### Description of the task
From the entries below, reproduce exactly the line containing "Al -11.613 3.719 -6.991", the line containing "Al -9.083 3.728 -2.164", and every line in between, with nothing added.

### Data provided

Relaxed structures: Ti7Al6

One point defect at a time was put into Ti7Al6: Al vacancy; Ti vacancy (16-fold site); Ti vacancy (14-fold site). The perfect cell has 52 atoms. Its lattice was held, and the atoms relaxed.

Ti7Al6 (R-3m), relaxed in r2SCAN+D3(BJ)-ATM:
{"group": "R-3m", "cell": {"a": 5.151, "c": 27.417}, "sites": [["Al", "18h", 0.0031, 0.5015, 0.412], ["Ti", "3a", 0, 0, 0], ["Ti", "6c", 0, 0, 0.1681], ["Ti", "6c", 0, 0, 0.3497], ["Ti", "6c", 0, 0, 0.4577]]}

A neutral Al vacancy in Ti7Al6 (R-3m), 52-atom cell, relaxed in r2SCAN:
51
Lattice="-10.3434 0 0 -5.1717 8.9577 0 -5.1717 2.9859 -9.176" pbc="T T T"
Ti -12.912 10.441 -8.798
Ti -10.423 5.815 -8.731
Ti -15.44 5.928 -8.682
Ti -18.005 10.598 -8.731
Ti -8.767 8.048 -8.264
Al -7.749 5.97 -7.061
Al -11.404 8.122 -7.085
Al -16.802 8.205 -7.061
Al -10.15 10.294 -7.085
Al -14.177 3.715 -7.025
Al -11.613 3.719 -6.991
Al -8.994 3.708 -7.03
Al -6.437 3.716 -7.034
Al -12.892 5.941 -7.025
Al -14.194 8.196 -7.034
Al -15.466 10.414 -7.03
Ti -15.461 5.941 -5.765
Ti -10.304 5.918 -5.777
Ti -18.034 10.444 -5.777
Ti -12.838 10.398 -5.842
Ti -7.75 4.463 -4.656
Ti -10.316 8.942 -4.652
Ti -15.497 8.959 -4.656
Ti -10.334 2.98 -4.551
Ti -5.137 2.958 -4.576
Ti -12.888 7.449 -4.576
Ti -7.762 7.467 -4.643
Ti -12.915 4.471 -4.547
Ti -7.757 1.493 -3.458
Ti -5.166 5.968 -3.487
Ti -2.583 1.51 -3.427
Ti -10.357 5.961 -3.427
Al -10.356 1.524 -2.164
Al -5.156 1.513 -2.188
Al -9.083 3.728 -2.164
Al -6.459 3.713 -2.221
Al -7.774 5.983 -2.213
Al -14.203 8.216 -2.221
Al -11.646 8.188 -2.188
Al -9.037 8.204 -2.206
Al -6.483 8.219 -2.213
Al -11.651 3.741 -2.05
Al -3.89 3.754 -1.941
Al -12.954 5.971 -1.941
Ti -5.343 6.071 -0.698
Ti -7.747 1.487 -0.471
Ti -2.596 1.465 -0.485
Ti -10.325 5.995 -0.485
Ti -7.73 4.48 -0.022
Ti -15.502 8.933 -0.022
Ti -10.336 8.953 -0.018

A neutral Al vacancy in Ti7Al6 (R-3m), 52-atom cell, relaxed in PBEsol:
51
Lattice="-10.2992 0 0 -5.1496 8.9194 0 -5.1496 2.9731 -9.1062" pbc="T T T"
Ti -10.38 5.788 -8.662
Ti -12.858 10.397 -8.738
Ti -17.927 10.556 -8.662
Ti -15.364 5.897 -8.614
Ti -8.737 8.017 -8.229
Al -14.117 3.7 -6.962
Al -8.957 3.693 -6.968
Al -6.411 3.7 -6.975
Al -12.837 5.916 -6.962
Al -7.729 5.95 -7.015
Al -11.344 8.08 -7.027
Al -16.742 8.178 -7.015
Al -14.134 8.161 -6.975
Al -10.095 10.244 -7.027
Al -15.401 10.37 -6.968
Al -11.564 3.703 -6.93
Ti -12.778 10.351 -5.787
Ti -15.402 5.919 -5.713
Ti -10.263 5.888 -5.713
Ti -17.955 10.404 -5.713
Ti -7.717 4.448 -4.621
Ti -7.731 7.437 -4.614
Ti -15.435 8.919 -4.621
Ti -10.268 8.901 -4.617
Ti -5.113 2.943 -4.542
Ti -10.294 2.97 -4.515
Ti -12.859 4.451 -4.506
Ti -12.83 7.416 -4.542
Ti -5.142 5.942 -3.47
Ti -7.721 1.485 -3.45
Ti -2.569 1.505 -3.409
Ti -10.313 5.932 -3.409
Al -10.31 1.516 -2.154
Al -5.135 1.505 -2.177
Al -9.043 3.711 -2.154
Al -6.432 3.697 -2.213
Al -7.742 5.957 -2.204
Al -14.142 8.181 -2.213
Al -11.596 8.154 -2.177
Al -8.999 8.169 -2.198
Al -6.456 8.186 -2.204
Al -11.601 3.725 -2.019
Al -3.875 3.737 -1.924
Al -12.898 5.947 -1.924
Ti -5.329 6.05 -0.695
Ti -7.711 1.479 -0.458
Ti -2.585 1.453 -0.478
Ti -10.275 5.972 -0.478
Ti -7.696 4.46 -0.022
Ti -15.435 8.895 -0.022
Ti -10.287 8.912 -0.016

A neutral Al vacancy in Ti7Al6 (R-3m), 52-atom cell, relaxed in r2SCAN+D3(BJ)-ATM:
51
Lattice="-10.3022 0 0 -5.1511 8.922 0 -5.1511 2.974 -9.139" pbc="T T T"
Ti -12.86 10.399 -8.761
Ti -10.381 5.792 -8.696
Ti -17.933 10.556 -8.696
Ti -15.382 5.907 -8.646
Ti -8.73 8.014 -8.236
Al -11.358 8.09 -7.056
Al -10.11 10.253 -7.056
Al -14.12 3.701 -6.995
Al -11.567 3.704 -6.962
Al -8.958 3.694 -7.001
Al -6.412 3.701 -7.005
Al -12.841 5.917 -6.995
Al -7.718 5.946 -7.037
Al -16.734 8.172 -7.037
Al -14.137 8.163 -7.005
Al -15.405 10.372 -7.001
Ti -10.262 5.895 -5.751
Ti -17.963 10.401 -5.751
Ti -12.787 10.356 -5.815
Ti -15.401 5.918 -5.739
Ti -5.116 2.946 -4.558
Ti -7.718 4.445 -4.637
Ti -12.836 7.419 -4.558
Ti -7.732 7.438 -4.628
Ti -15.436 8.922 -4.637
Ti -10.274 8.905 -4.634
Ti -10.293 2.969 -4.532
Ti -12.864 4.453 -4.527
Ti -5.145 5.944 -3.476
Ti -7.726 1.486 -3.447
Ti -2.572 1.505 -3.415
Ti -10.316 5.936 -3.415
Al -10.315 1.518 -2.156
Al -5.136 1.507 -2.18
Al -9.047 3.713 -2.156
Al -6.433 3.698 -2.212
Al -7.743 5.96 -2.205
Al -14.146 8.183 -2.212
Al -11.6 8.155 -2.18
Al -9.001 8.171 -2.198
Al -6.457 8.187 -2.205
Al -11.605 3.726 -2.034
Al -3.875 3.739 -1.933
Al -12.902 5.947 -1.933
Ti -5.322 6.046 -0.695
Ti -7.716 1.481 -0.469
Ti -2.586 1.462 -0.482
Ti -10.286 5.969 -0.482
Ti -7.699 4.461 -0.022
Ti -15.44 8.898 -0.022
Ti -10.293 8.917 -0.018

A neutral Ti vacancy (16-fold site) in Ti7Al6 (R-3m), 52-atom cell, relaxed in r2SCAN:
{"group": "R3m", "cell": {"a": 10.343, "c": 27.528}, "sites": [["Al", "9b", 0.0831, 0.1662, 0.7526], ["Al", "9b", 0.0833, 0.1665, 0.58], ["Al", "9b", 0.1642, 0.0821, 0.2453], ["Al", "9b", 0.1686, 0.0843, 0.4219], ["Al", "18c", 0.0012, 0.2491, 0.0882], ["Al", "18c", 0.0787, 0.4101, 0.5792], ["Ti", "3a", 0, 0, 0.0395], ["Ti", "3a", 0, 0, 0.1494], ["Ti", "3a", 0, 0, 0.3324], ["Ti", "3a", 0, 0, 0.5005], ["Ti", "3a", 0, 0, 0.6687], ["Ti", "3a", 0, 0, 0.9477], ["Ti", "9b", 0.0004, 0.5002, 0.6681], ["Ti", "9b", 0.0006, 0.5003, 0.0442], ["Ti", "9b", 0.0007, 0.5003, 0.9587], ["Ti", "9b", 0.0027, 0.5013, 0.5002], ["Ti", "9b", 0.0077, 0.5038, 0.1504], ["Ti", "9b", 0.1668, 0.3335, 0.1833], ["Ti", "9b", 0.1681, 0.3362, 0.6648]]}

A neutral Ti vacancy (16-fold site) in Ti7Al6 (R-3m), 52-atom cell, relaxed in PBEsol:
{"group": "R3m", "cell": {"a": 10.299, "c": 27.319}, "sites": [["Al", "9b", 0.0821, 0.1642, 0.7544], ["Al", "9b", 0.0843, 0.1686, 0.5783], ["Al", "9b", 0.1662, 0.0831, 0.2474], ["Al", "9b", 0.1666, 0.0833, 0.4198], ["Al", "18c", 0.0018, 0.2563, 0.0873], ["Al", "18c", 0.0855, 0.4176, 0.5788], ["Ti", "3a", 0, 0, 0.0519], ["Ti", "3a", 0, 0, 0.3314], ["Ti", "3a", 0, 0, 0.4995], ["Ti", "3a", 0, 0, 0.6675], ["Ti", "3a", 0, 0, 0.8503], ["Ti", "3a", 0, 0, 0.9612], ["Ti", "9b", 0.0027, 0.5013, 0.6684], ["Ti", "9b", 0.1667, 0.3334, 0.4837], ["Ti", "9b", 0.1668, 0.3336, 0.2895], ["Ti", "9b", 0.1668, 0.3336, 0.6654], ["Ti", "9b", 0.1669, 0.3338, 0.3741], ["Ti", "9b", 0.1674, 0.3348, 0.8332], ["Ti", "9b", 0.1703, 0.3406, 0.1825]]}

A neutral Ti vacancy (16-fold site) in Ti7Al6 (R-3m), 52-atom cell, relaxed in r2SCAN+D3(BJ)-ATM:
{"group": "R3m", "cell": {"a": 10.302, "c": 27.417}, "sites": [["Al", "9b", 0.0821, 0.1642, 0.7548], ["Al", "9b", 0.0843, 0.1686, 0.5781], ["Al", "9b", 0.1661, 0.083, 0.2474], ["Al", "9b", 0.1665, 0.0833, 0.42], ["Al", "18c", 0.0019, 0.2566, 0.0875], ["Al", "18c", 0.0855, 0.4176, 0.5784], ["Ti", "3a", 0, 0, 0.0526], ["Ti", "3a", 0, 0, 0.3314], ["Ti", "3a", 0, 0, 0.4995], ["Ti", "3a", 0, 0, 0.6676], ["Ti", "3a", 0, 0, 0.8507], ["Ti", "3a", 0, 0, 0.9607], ["Ti", "9b", 0.0002, 0.5001, 0.15], ["Ti", "9b", 0.0028, 0.5014, 0.6684], ["Ti", "9b", 0.1669, 0.3337, 0.6653], ["Ti", "9b", 0.1669, 0.3338, 0.2892], ["Ti", "9b", 0.167, 0.334, 0.3745], ["Ti", "9b", 0.1684, 0.3368, 0.8331], ["Ti", "9b", 0.1703, 0.3406, 0.1829]]}

A neutral Ti vacancy (14-fold site) in Ti7Al6 (R-3m), 52-atom cell, relaxed in r2SCAN:
{"group": "R3m", "cell": {"a": 10.343, "c": 27.528}, "sites": [["Al", "9b", 0.0828, 0.1656, 0.7552], ["Al", "9b", 0.0845, 0.169, 0.5787], ["Al", "9b", 0.1652, 0.0826, 0.2453], ["Al", "9b", 0.17, 0.085, 0.4224], ["Al", "18c", 0.0009, 0.2455, 0.0869], ["Al", "18c", 0.0853, 0.4175, 0.5804], ["Ti", "3a", 0, 0, 0.0211], ["Ti", "3a", 0, 0, 0.1475], ["Ti", "3a", 0, 0, 0.3322], ["Ti", "3a", 0, 0, 0.5005], ["Ti", "3a", 0, 0, 0.6684], ["Ti", "3a", 0, 0, 0.8497], ["Ti", "9b", 0.0002, 0.5001, 0.0436], ["Ti", "9b", 0.0003, 0.5002, 0.9579], ["Ti", "9b", 0.0019, 0.501, 0.8492], ["Ti", "9b", 0.002, 0.501, 0.5007], ["Ti", "9b", 0.0096, 0.5048, 0.3325], ["Ti", "9b", 0.1673, 0.3347, 0.4854], ["Ti", "9b", 0.1711, 0.3422, 0.0019]]}

A neutral Ti vacancy (14-fold site) in Ti7Al6 (R-3m), 52-atom cell, relaxed in PBEsol:
{"group": "R3m", "cell": {"a": 10.299, "c": 27.319}, "sites": [["Al", "9b", 0.0827, 0.1655, 0.754], ["Al", "9b", 0.0848, 0.1697, 0.5775], ["Al", "9b", 0.1655, 0.0828, 0.2445], ["Al", "9b", 0.1696, 0.0848, 0.4209], ["Al", "18c", 0.001, 0.247, 0.0854], ["Al", "18c", 0.0877, 0.4201, 0.5797], ["Ti", "3a", 0, 0, 0.1487], ["Ti", "3a", 0, 0, 0.3313], ["Ti", "3a", 0, 0, 0.4992], ["Ti", "3a", 0, 0, 0.6672], ["Ti", "3a", 0, 0, 0.85], ["Ti", "3a", 0, 0, 0.9974], ["Ti", "9b", 0.0001, 0.5, 0.9568], ["Ti", "9b", 0.0017, 0.5008, 0.8473], ["Ti", "9b", 0.0093, 0.5047, 0.3313], ["Ti", "9b", 0.1667, 0.3335, 0.3749], ["Ti", "9b", 0.1667, 0.3335, 0.8325], ["Ti", "9b", 0.1675, 0.3351, 0.4844], ["Ti", "9b", 0.1714, 0.3428, 0.0004]]}

A neutral Ti vacancy (14-fold site) in Ti7Al6 (R-3m), 52-atom cell, relaxed in r2SCAN+D3(BJ)-ATM:
{"group": "R3m", "cell": {"a": 10.302, "c": 27.417}, "sites": [["Al", "9b", 0.0826, 0.1652, 0.7547], ["Al", "9b", 0.085, 0.17, 0.5776], ["Al", "9b", 0.1655, 0.0828, 0.2447], ["Al", "9b", 0.1691, 0.0845, 0.4213], ["Al", "18c", 0.0012, 0.249, 0.0862], ["Al", "18c", 0.0888, 0.4212, 0.5798], ["Ti", "3a", 0, 0, 0.15], ["Ti", "3a", 0, 0, 0.3316], ["Ti", "3a", 0, 0, 0.4995], ["Ti", "3a", 0, 0, 0.6677], ["Ti", "3a", 0, 0, 0.8524], ["Ti", "3a", 0, 0, 0.9801], ["Ti", "9b", 0.0014, 0.5007, 0.8479], ["Ti", "9b", 0.0088, 0.5044, 0.3315], ["Ti", "9b", 0.1668, 0.3335, 0.2898], ["Ti", "9b", 0.1668, 0.3336, 0.3754], ["Ti", "9b", 0.1676, 0.3352, 0.8326], ["Ti", "9b", 0.1676, 0.3353, 0.4841], ["Ti", "9b", 0.1714, 0.3428, 0.0008]]}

### Answer box
Al -11.613 3.719 -6.991
Al -8.994 3.708 -7.03
Al -6.437 3.716 -7.034
Al -12.892 5.941 -7.025
Al -14.194 8.196 -7.034
Al -15.466 10.414 -7.03
Ti -15.461 5.941 -5.765
Ti -10.304 5.918 -5.777
Ti -18.034 10.444 -5.777
Ti -12.838 10.398 -5.842
Ti -7.75 4.463 -4.656
Ti -10.316 8.942 -4.652
Ti -15.497 8.959 -4.656
Ti -10.334 2.98 -4.551
Ti -5.137 2.958 -4.576
Ti -12.888 7.449 -4.576
Ti -7.762 7.467 -4.643
Ti -12.915 4.471 -4.547
Ti -7.757 1.493 -3.458
Ti -5.166 5.968 -3.487
Ti -2.583 1.51 -3.427
Ti -10.357 5.961 -3.427
Al -10.356 1.524 -2.164
Al -5.156 1.513 -2.188
Al -9.083 3.728 -2.164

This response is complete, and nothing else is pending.